Crypto Enthusiasts Meet Their Match: Angry Gamers

So far, 10,000 digital wallets — tools that allow people to store their crypto assets — have been connected to the Quartz platform, even though Ubisoft only issued 3,000 NFTs in its first batch, said Mr Pouard. This suggests an appetite for more NFTs in the future, he said.

Ubisoft plans to eventually take a share of the sales of future NFTs, Pouard added. “We are moving from a game-driven business model to an ecosystem-driven business model where every gamer can be a stakeholder,” he said.

Zynga, which is set to be acquired by Take-Two, hired gaming industry veteran Mr. Wolf to lead a crypto effort in November. The goal was to create new games on the blockchain, allowing players to easily acquire, own and sell NFTs, Wolf said. He provided some details on how the effort would work, including whether NFTs could be transferred between Zynga games.

“We are still developing all of this,” he said.

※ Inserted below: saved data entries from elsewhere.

DFT results

LaYAl2O6 (I-42m), +2.4% biaxial strain in the (001) plane, other dimensions held / PET-OMat-S (machine-learned potential) / E(ε) − E(0): 14.71 meV per atom / mean in-plane stress (negative in compression): 8.555 GPa
4H-carborundum, biaxially strained by -0.75% in the (0001) plane / GFN1-xTB (tight binding) / E(ε) − E(0): 1.977 meV per atom / mean in-plane stress (negative in compression): -3.786 GPa
monoclinic ordered Sn<sub>0.75</sub>Ge<sub>0.25</sub>O<sub>2</sub> (C2/m, No. 12), +3% equibiaxial strain in (001), other strain components zero / PBEsol (remark: doubtful) / E(ε) − E(0): 27.14 meV per atom
rhombohedral ordered Mg<sub>0.5</sub>Zn<sub>0.5</sub>O (R3m, No. 160), biaxially strained by +0.5% in the (0001) plane / PBE / E(ε) − E(0): 0.397 meV per atom / mean in-plane stress (negative in compression): 1.220 GPa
Calculated properties

- NbBe5 in P6/mmm: r2SCAN net magnetic moment 0.0 μB/atom
- K₂NiMo₂O₈ in Cmce, No. 64: r2SCAN+U net magnetic moment 0.0 μB/atom
- CsClF₄ in Immm, No. 71: r2SCAN+rVV10 net magnetic moment 0.0 μB/atom
- NaTlTeCl₆ in P312, No. 149: r2SCAN+rVV10 net magnetic moment 0.0 μB/atom
- FeCl₃ in C2/m, No. 12: r2SCAN+rVV10 net magnetic moment 0.0 μB/atom
- Rb2Ag2SnSe4 in Ibam: r2SCAN+rVV10 net magnetic moment 0.0 μB/atom
- Y6NiI10 in P-1: PBE net magnetic moment 0.0 μB/atom
- Rb3I2 in R-3m: r2SCAN+rVV10 net magnetic moment 0.0 μB/atom
- Hg₃O₂(SO₄) in P1̄, No. 2: r2SCAN+rVV10 net magnetic moment 0.0 μB/atom
- Si₂SeS₃ in C2, No. 5: r2SCANh net magnetic moment 0.0 μB/atom
- C14 ZrOs₂: r2SCAN net magnetic moment 0.0 μB/atom
- LiOH in Ama2, No. 40: r2SCAN+D4 net magnetic moment 0.0 μB/atom
- Cs₂MnSnCl₆ in Fm3̄m, No. 225: r2SCAN+U net magnetic moment 0.0 μB/atom
- rock-salt NiH: PBEsol net magnetic moment 0.0 μB/atom
- Rh₃CuBe₂ in P4/mmm, No. 123: r2SCAN net magnetic moment 0.0 μB/atom
- TaNbBi₂ in P4mm, No. 99: PBE net magnetic moment 0.0 μB/atom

hexagonal Mo3RbSe3 (P6_3/m, no. 176) | HSE06 with spin-orbit coupling | HSE06 band gap including spin-orbit coupling 0.39 eV | VBM spin splitting (HSE06) 0.000 meV | linear-in-k spin-splitting parameter of the valence band edge from HSE06 0.00 eV Å | HSE06 Rashba fraction of the VBM spin texture 0.00 % | CBM spin splitting (HSE06) 0.000 meV | linear spin-splitting coefficient at the conduction band minimum (HSE06) 0.00 eV Å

- Ag5Bi3S7 [R3m]: PBE formation energy from the elements -0.2 eV atom⁻¹
- BeAl2TiO6 [P-1]: HSE06 theoretical direct band gap 4.82 eV
- In2ZrBr6 [Fm-3m]: r2SCAN+rVV10 ρ 4.69 g/cm^3, ΔE vs. competing phases 20 meV per atom, atomisation energy per atom 3.46 eV atom⁻¹
- Mn3NbO6 [P1]: r2SCAN ρ 5.24 g/cm^3, atomisation energy per atom 5.64 eV atom⁻¹
- MnCuGa [Cmcm]: r2SCAN atomic volume 14 Å3/atom
- SrV2O6 [C2/c]: r2SCAN atomic volume 18 Å3/atom [measured: SrV2O6 (Pnma): volume = 12.49 Å³/atom (diffraction)]
- Lu2PtSn [Fm-3m]: PBE ρ 12.10 g/cm^3, ΔE vs. competing phases 133 meV per atom, atomisation energy per atom 5.08 eV atom⁻¹, electronic DOS g(EF) 0.40 per eV per atom
- NaMn2SbSe [P4mm]: r2SCAN atomic volume 27 Å3/atom
- KSbF6 [Fm-3m]: r2SCAN atomic volume 23 Å3/atom
- CrVO4 [Cmmm]: PBE bulk elastic modulus 228 GPa [measured: CrVO4 (orthorhombic CrVO4-type (phase III), Cmcm): bulk modulus = 63 GPa (300 K, high-pressure powder XRD)]
- Pt5GeSi [P4/mmm]: r2SCAN atomic volume 15 Å3/atom
- ScZrAl2 [R3m]: r2SCAN formation energy from the elements -0.5 eV atom⁻¹
- Rb2TlLuF6 [P2_1/c]: HSE06 formation energy from the elements -3.2 eV atom⁻¹
- lithium azide (LiN3): HSE06 formation energy from the elements 0.0 eV atom⁻¹ [measured: formation enthalpy = 10.8 kJ/mol (298 K)]
- LiErS2 [P6_3mc]: PBEsol, harmonic lowest zone-centre optic phonon wavenumber calculated with PBEsol (negative when imaginary) 28 cm⁻¹, GGA-PBEsol frequency of the top Gamma-point phonon excluding the LO shift 388 cm⁻¹, lowest cell-doubling zone-boundary phonon frequency from PBEsol (imaginary frequencies given as negative) 19 cm⁻¹, most negative imaginary-mode wavenumber calculated with the PBEsol functional (0 if none) 0 cm⁻¹, highest phonon frequency calculated with PBEsol 388 cm⁻¹, average phonon frequency (PBEsol) 197 cm⁻¹
- CuFe2(AsO4)2(OH)2 [P-1]: r2SCAN+U theoretical direct band gap 1.97 eV
- H2Si2O3 [R-3]: HSE06 theoretical direct band gap 8.25 eV
- Li2MnN2 [Ibam]: HSE06 theoretical band gap Eg 1.9 eV
- Rb3GeSe3 [C2/m]: HSE06 theoretical band gap Eg 2.7 eV
- Ta3Mn8Al5 [P4/mmm]: r2SCAN ρ 7.99 g/cm^3, ΔE vs. competing phases 22 meV per atom, atomisation energy per atom 4.47 eV atom⁻¹, electronic DOS g(EF) 0.46 per eV per atom
- VFe2B2 [Amm2]: r2SCAN formation energy from the elements -0.4 eV atom⁻¹
- CuPS [Imm2]: r2SCAN formation energy from the elements -0.3 eV atom⁻¹
- Zn2AlF7 [I4/mmm]: r2SCAN net spin moment 0.0 μB per atom
- KAgH2 [I4/mcm]: DD-RSH-CAM with spin-orbit coupling theoretical band gap Eg 1.9 eV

PBEsol gives monoclinic ordered Ge1.5Si1.5N4 (space group #5) (-0.8% equibiaxial strain in (001)) a mean electron mass of 0.39 m_e. LDA predicts that klockmannite CuSe (space group #194) (+2.4% biaxial strain in (0001), no Poisson relaxation) has a density of states within about 0.4 eV of the Fermi level of 0.357 states/eV per atom, an energy relative to the unstrained cell of 15.37 meV/atom and a mean in-plane stress, positive in tension of 5.168 GPa. r2SCAN predicts that a two-dimensional structure of WSSe (ε_biax = +0.8% in plane) (remark: doubtful) has an ionization energy of 5.92 eV. PBEsol predicts that orthorhombic SrPbTi2O6 (space group #25) (strained +4.5% in shear between [001] and [100]) (remark: doubtful: two programs disagree under PBEsol) has a hole mass (harmonic mean over directions) of 0.961 m_e.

r2SCAN predicts that Zn3P2S8 in P-4n2 (remark: signs depend on the cell's orientation) has a piezoelectric stress coefficient (e15) of 0.00 C/m² and a piezoelectric stress coefficient (e31) of 0.00 C/m².
HSE06 + spin-orbit coupling predicts that electrons in Bi3AsSe3 in P21/m has a Seebeck coefficient at 600 K (doping 1e+18 per cm³) of -41 μV/K, a Seebeck coefficient at 600 K (doping 1e+19 per cm³) of -127 μV/K, a Seebeck coefficient at 600 K (doping 1e+20 per cm³) of -131 μV/K and a Seebeck coefficient at 600 K (doping 1e+21 per cm³) of -58 μV/K.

Other gaming companies have dabbled in NFTs, echoing how crypto can generate new wealth for users. This month Yosuke Matsuda, president of Square Enix, wrote in an open letter that creating blockchain games would allow gamers to make money. It would become “a major strategic theme” for the company, he said.

But as the number of NFT announcements from game studios piled up, gamers grew increasingly annoyed. After users rebelled against Sega Sammy’s crypto plans, one of its executives told an executive meeting last month, “If this is seen as just making money, I would like to make the decision not to continue.” (The effort continues.)

Other gaming companies have spoken out against crypto. Phil Spencer, Microsoft’s head of Xbox, told Axios in November that some games centered around making money from NFTs look “exploitative” and that he would avoid putting them on the Xbox store. Microsoft declined to comment.